Holiday travellers making use of SANRAL’s i-Traffic system now have access to new features that will enable them to better plan their journeys and avoid congestion on the country’s freeways.
“Realtime information on road conditions, congestion and estimated travel times contributes greatly to road safety at a time when the national road network is at its busiest,” says Vusi Mona, the spokesperson of the South African National Roads Agency SOC (Ltd). “People are now able to plan and tailor their journeys according to off-peak periods and be aware about crashes or congestion on the road ahead.

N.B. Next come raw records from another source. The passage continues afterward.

First-principles data

At the r²SCAN+rVV10 level, the reaction O-H* + SiMe3(OEt) → O-SiMe3* + EtOH (first ligand exchange) on amorphous SiO2 surface with an OH density of 4.1 nm⁻² (in-plane supercell area 1.45 nm²) (remark: this method missed its lab check on barriers; one patch of a glass that a learned potential made) shows a ΔE‡ (from the adsorbed state) of 1.31 eV, an ETS relative to separated reactants of 0.27 eV and a barrier for the back reaction of the adsorbed products of 1.41 eV.
According to r²SCAN+rVV10, the reaction SiH3CH3(g) + H* → SiH2CH3* + H2(g) (exchange with a surface group; the two bonds swap partners) at a surface Si atom on hydrogen-terminated Si(001)-2×1 surface (A_cell = 2.36 nm²) (remark: not checked against measurements) has an intrinsic activation energy (adsorbed state to transition state) of 2.43 eV, a TS energy relative to isolated reactants of 2.20 eV, a transition-state energy relative to the adsorbed products of 2.44 eV and an effective barrier with desorption included (largest climb from any state to a later one along the reaction path) of 2.43 eV.
At the RPBE//r²SCAN+rVV10 level, the etch step (*Si)2(*SiCl)GeCl → the surface without it + GeCl2(g) (GeCl2 leaving, with its neighbour's Cl) on Si0.5Ge0.5(100)-(2×1), with one Cl on each dimer atom (at a site where one Ge atom starts bonded to Cl at 2.16, Si at 2.40, Si at 2.41, Si at 2.46 Å, 1.22 nm² cell) (remark: r2SCAN+rVV10 missed its lab check on barriers; for the first to leave a perfect terrace; one random arrangement of the alloy; other bonds change too; the products lie above the transition state; the saddle covers only part of the step; the saddle may be that of another motion) shows an E_act of 3.10 eV and an overall activation energy with desorption included, taken as the largest climb from any state to a later one of 3.10 eV.
At the rev-vdW-DF2//r²SCAN+rVV10 level, the reaction N-AlMeCl* + NH3 → N-AlCl(NH2)* + CH4 (co-reactant's ligand exchange; following N-H* + AlMe2Cl → N-AlMeCl* + CH4; the grafted Al is bonded to one N and two NH2 of the surface) on β-Si3N4(0001) with 6.0 NH2 and 6.0 NH per nm² (1.50 nm² cell) (remark: r2SCAN+rVV10 missed its lab check on barriers) shows a ΔE‡ (from the adsorbed state) of 1.37 eV, an ETS relative to separated reactants of 0.99 eV and an Ea,rev (from an intermediate) of 2.43 eV.
According to RPBE//r²SCAN+rVV10, the reaction H(g) + Cl* → HCl(g) (abstraction by a radical) at a surface Ge atom on Ge(110)-Cl surface (in-plane supercell area 1.36 nm²) (remark: r2SCAN+rVV10 missed its lab check on barriers; includes the strain of a crowded layer) has a ΔE‡ (from the adsorbed state) of 0.03 eV, an ETS relative to separated reactants of 0.07 eV, a barrier for the back reaction of the adsorbed products of 2.04 eV and an overall reaction barrier, maximum energy rise from any state to a subsequent state, including product desorption of 0.07 eV.
At the r²SCAN+rVV10 level, the reaction SiMe3Cl → SiMe3* + Cl* (dissociative adsorption) on clean (100) surface of TiN (in-plane supercell area 1.16 nm²) (remark: this method missed its lab check on barriers; its electronic state is in doubt) shows a ΔE‡ (from the adsorbed state) of 0.86 eV, an ETS relative to separated reactants of 0.16 eV, a reverse activation energy of 1.14 eV and an overall activation energy, largest rise from any state to a later one of 0.86 eV.
At the optB88-vdW//r²SCAN+rVV10 level, the reaction Ru(CO)3(tmm·H)* + H2 → Ru(CO)2(tmm·H)(H2)* + CO on non-crystalline Al2O3 with 7.2 OH groups per square nanometre and Ru(CO)3(tmm·H) grafted onto O by reaction of Ru(tmm)(CO)3 with a surface O-H group (in-plane cell area 1.11 nm²) (remark: not checked against measurements; a higher saddle may lie on the way; a lower path may exist; one patch of a glass that a learned potential made; the ligand could probably leave far faster unaided; the precursor's own reaction is doubtful; the saddle covers only part of the step; the saddle may be that of another motion; the slab has a lower form) shows a barrier height measured from the adsorbed state of 1.39 eV and an ETS relative to the separated reactants of 1.23 eV.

Prospective new users can log into the i-Traffic network through the website
The New Advanced Traveller Information System was rolled out last month and has already proven its value during the first week of the holiday season. Among the new features are:
* A single adaptive display that will automatically align itself with the device being used. I-Traffic users will no longer need to log on to separate mobile sites when using computers, tablets or smart phones.
* An updated tool for trip planning and congestion alerts. The system now provides estimated door-to-door travel times and incident alerts based upon the user’s unique profile.
* A new “My Cameras” feature which enables users to add their most frequently viewed cameras to the homepage.
* A better user experience and improved usability when accessing the website.
Mona says i-Traffic is South Africa’s most advanced traffic information system covering the primary roads in Gauteng, KwaZulu-Natal and the Western Cape. Users are able to see road conditions, incidents and congestion prior to the start of their journeys and receive real time alerts when conditions change.
Intelligent Transportation Systems (ITS) was introduced by SANRAL to meet the growing need among road users to have access to accurate, real-time information about road conditions. The system is also linked to SANRAL’s emergency response units and On-road services, further contributing to road safety.
At the core of the system is a number of closed-circuit television cameras placed at strategic positions along the highways. The collected images and data are then relayed to traffic management centres where the information is disseminated and analysed.
When road conditions change, or incidents occur the information is posted on overhead electronic signposts, known as variable message signs and posted on the website while registered users receive alerts on their devices.
Mona says the new changes are also contributing to the gathering of additional traffic and incident data that will be used for future planning. Decision-makers will be able to use this data to gain insights into critical traffic hot spots and the impact of variables such as weather conditions, time of day, network flow and speeds.
There are already live CCTV feeds of the system to the Cape Town International Airport Management Centre and the Public Emergency Communication Centre (107) in Cape Town.
SANRAL will also provide live feeds to other transport management professionals in other entities such as the Road Traffic Management Corporation, and provincial and local governments over time.